Admittedly neither America nor Britain seem to have managed to develop the kind of public transport systems that exist in much of continental Europe, but that's because both our countries have a tendency to think something's only worthwhile if there's a (financial) profit in it. Public transport may or may not be expensive in terms of running costs, but in other costs, such as that to the environment or quality of life it wins every time. I would much rather sit on the train for 25 minutes on the way to work, maybe reading a book or tapping away on my laptop, than sit in a car for 90 minutes with nothing to do bar listen to the drivel on the radio and get stressed out at all the other traffic. Go on try it, you just might find you like it!

Finally just a quick response to thopkins: yes, most rural areas of Britain do have at least a daily bus service to the nearest town, and until the 1960s even fairly small towns had railway stations, many of which are still existent and could be reopened if there was the political / monetary will to do so.

In partial response to Iain's node:

Actually, there are several unified intermodal public transportation systems besides Philly. The New York City subway system uses MetroCards, which allow you to also ride all of the public bus lines and most of the private ones. Also, the Washington (DC) Transit Authority has an extremely integrated system. You can use the stored value tickets (and even contactless smart cards) to ride the train system, take a bus, and you can even use the cards to park your car in a parking lot so you can take the public transportation downtown. Many of the US public transportation boards are going for intermodal integration to save money and improve ridership. I know in Denver, Colorado, they reached their projected ridership for 2015 already. If it is convenient, and it's built, they will come.

Southbound on short notice. Piled into the car bundled in sweaters coats scarves leaving town on the edge of fading daylight. The usual miles melting to hours and country fields smearing a flickering green brown outside the windows. Rain traded to a detached fog over the mountain pass, closing our world small and soft among this we gathered one off the side of the road. In the dark speeding just glowing dials and kind of faces under occasional oncoming headlights.

At last six hundred miles south she was waiting for us awake with made beds perfect, restless sleep and instructions ready till morning. From there it was all public transit, one form or another.
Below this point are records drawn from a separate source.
Properties predicted by machine learning for possibly hypothetical materials:

We ran ML-r²SCAN on amorphous Ta2O5-In2O3-MgO (30.2 mol% Ta2O5 and 28.6 mol% In2O3, balance MgO) (remark: a learned potential made the glass) and found that its static dielectric constant is 17.

When amorphous Al2O3-HfO2-Y2O3 (36.7 mol% Al2O3 and 7.2 mol% Y2O3, balance HfO2) is calculated with ML-r²SCAN (remark: a learned potential made the glass), the static dielectric constant is 14.

We ran ML-r²SCAN on amorphous Mg67S28Si5 (remark: a learned potential made the glass) and found that its static dielectric constant is 12.

When amorphous Si0.67La0.33OxNy (N/(N+O) = 0.2) is calculated with ML-r²SCAN (remark: a learned potential made the glass), the static dielectric constant is 12.

When amorphous As31Sb7Se62 is calculated with ML-r²SCAN (remark: a learned potential made the glass), the static dielectric constant is 13.

When amorphous TiO2-B2O3-SiO2 (20.5 mol% B2O3 and 13.3 mol% SiO2, balance TiO2) is calculated with ML-r²SCAN (remark: a learned potential made the glass), the static dielectric constant is 13.

When amorphous Mo77Ta15La8 oxide is calculated with ML-r²SCAN (remark: a learned potential made the glass), the static dielectric constant is 14.

When amorphous B2O3-SiO2-GeO2 (35 mol% GeO2 and 25 mol% B2O3, balance SiO2) is calculated with ML-r²SCAN (remark: a learned potential made the glass), the static dielectric constant is 4.2.

When amorphous Si0.81Zn0.19O1.81 is calculated with ML-r²SCAN (remark: a learned potential made the glass), the static dielectric constant is 4.8.

We ran ML-r²SCAN on amorphous SiO2-Al2O3-MgO-TiO2 (22.9 mol% MgO, 14.9 mol% TiO2 and 14.3 mol% Al2O3, balance SiO2) (remark: a learned potential made the glass) and found that its static dielectric constant is 7.5.

We ran ML-r²SCAN on amorphous SrO-CaO-Nb2O5 (37.4 mol% CaO and 7 mol% Nb2O5, balance SrO) (remark: a learned potential made the glass) and found that its static dielectric constant is 15.

When amorphous Ge26Si8Ti66 is calculated with ML-r²SCAN (remark: a learned potential made the glass), the static dielectric constant is 17.

When amorphous Al0.58Hf0.22Zr0.2OxNy (N/(N+O) = 0.07) is calculated with ML-r²SCAN (remark: a learned potential made the glass), the static dielectric constant is 14.

We ran ML-r²SCAN on amorphous Si0.68Mg0.26B0.06OxNy (N/(N+O) = 0.37) (remark: a learned potential made the glass) and found that its static dielectric constant is 7.2.

We ran ML-r²SCAN on amorphous Ta2O5/Ga2O3-doped ZnO (8.8 mol% Ta2O5 and 8.2 mol% Ga2O3) (remark: a learned potential made the glass) and found that its static dielectric constant is 15.

We ran ML-r²SCAN on amorphous As23Sb6Sn8Te63 (remark: a learned potential made the glass) and found that its static dielectric constant is 35.

When amorphous Bi47Ta41Ti12 oxide is calculated with ML-r²SCAN (remark: a learned potential made the glass), the static dielectric constant is 26.

When amorphous Al2O3-MgO-HfO2 (33.6 mol% MgO and 26.6 mol% HfO2, balance Al2O3) is calculated with ML-r²SCAN (remark: a learned potential made the glass), the static dielectric constant is 11.

We ran ML-r²SCAN on amorphous Mg46Te54 (remark: a learned potential made the glass) and found that its static dielectric constant is 13.

When amorphous B0.58Al0.24Hf0.18OxNy (N/(N+O) = 0.3) is calculated with ML-r²SCAN (remark: a learned potential made the glass), the static dielectric constant is 8.

We ran ML-r²SCAN on amorphous B58S10Y32 (remark: a learned potential made the glass) and found that its static dielectric constant is 16.

We ran ML-r²SCAN on amorphous Ba0.35Si0.31Al0.24B0.1OxNy (N/(N+O) = 0.34) (remark: a learned potential made the glass) and found that its static dielectric constant is 11.

We ran ML-r²SCAN on amorphous S7Sb15Se78 (remark: a learned potential made the glass) and found that its static dielectric constant is 13.

When amorphous K2O/ZrO2-doped WO3 (17 mol% K2O and 7 mol% ZrO2) is calculated with ML-r²SCAN (remark: a learned potential made the glass), the static dielectric constant is 10.

We ran ML-r²SCAN on amorphous HfO2-ZrO2-Y2O3 (24.2 mol% ZrO2 and 5.3 mol% Y2O3, balance HfO2) (remark: a learned potential made the glass) and found that its static dielectric constant is 20.

We ran ML-r²SCAN on amorphous Ni90Si10 oxide (remark: a learned potential made the glass) and found that its static dielectric constant is 11.

When amorphous Ta2O5-ZrO2-SiO2-Al2O3 (30 mol% ZrO2, 27.1 mol% SiO2 and 5 mol% Al2O3, balance Ta2O5) is calculated with ML-r²SCAN (remark: a learned potential made the glass), the static dielectric constant is 14.

We ran ML-r²SCAN on amorphous Lu73Ge17Ca10 oxide (remark: a learned potential made the glass) and found that its static dielectric constant is 14.

We ran ML-r²SCAN on amorphous Ni94Ta6 oxide (remark: a learned potential made the glass) and found that its static dielectric constant is 13.

We ran ML-r²SCAN on amorphous Si62Ta20La15Ge3 oxynitride with 40% N (remark: a learned potential made the glass) and found that its static dielectric constant is 12.

We ran ML-r²SCAN on amorphous Ga2O3-GeO2-Al2O3 (31.6 mol% Ga2O3 and 15.4 mol% Al2O3, balance GeO2) (remark: a learned potential made the glass) and found that its static dielectric constant is 9.

When amorphous S16Ge28Se39Te17 is calculated with ML-r²SCAN (remark: a learned potential made the glass), the static dielectric constant is 10.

Backwards facing we watched where we had been the intercom where we would be floating over crossed ties rails. Airport our nexus home. Watch waiting, people passing until faces are no longer distinct and just motion. Shuddering shaking honking speeding busride into the dark cold city tired walking the streets to eat in a small meal and return to the airport. Early morning sleepy crammed small into seats lined hundreds forwards. Water dripping from the ceiling seatbelts stolen five hours into warmer weather clear sparkling oceans.

Tired backpacks call connecting through the city buildings tall solid towards scattered trees and low green. Walking warm rain down the shoulder of the road rides with strangers still sort of figuring a corner out for ourselves in the short time we had. Sometimes we reached out to quiet crowd we shared out motion with, most of the time we just filed them away memories for later.

In Pittsburgh, there are two main types of public transportation: bus and lightrail. Buses, slow and crowded, are a necessary evil to those who cannot afford a place to park. There is currently only one lightrail system, which is fondly called the "T" by Pittsburghers. Typically clean and well-lit, the track runs through the South Hills, from tiny Library to Downtown.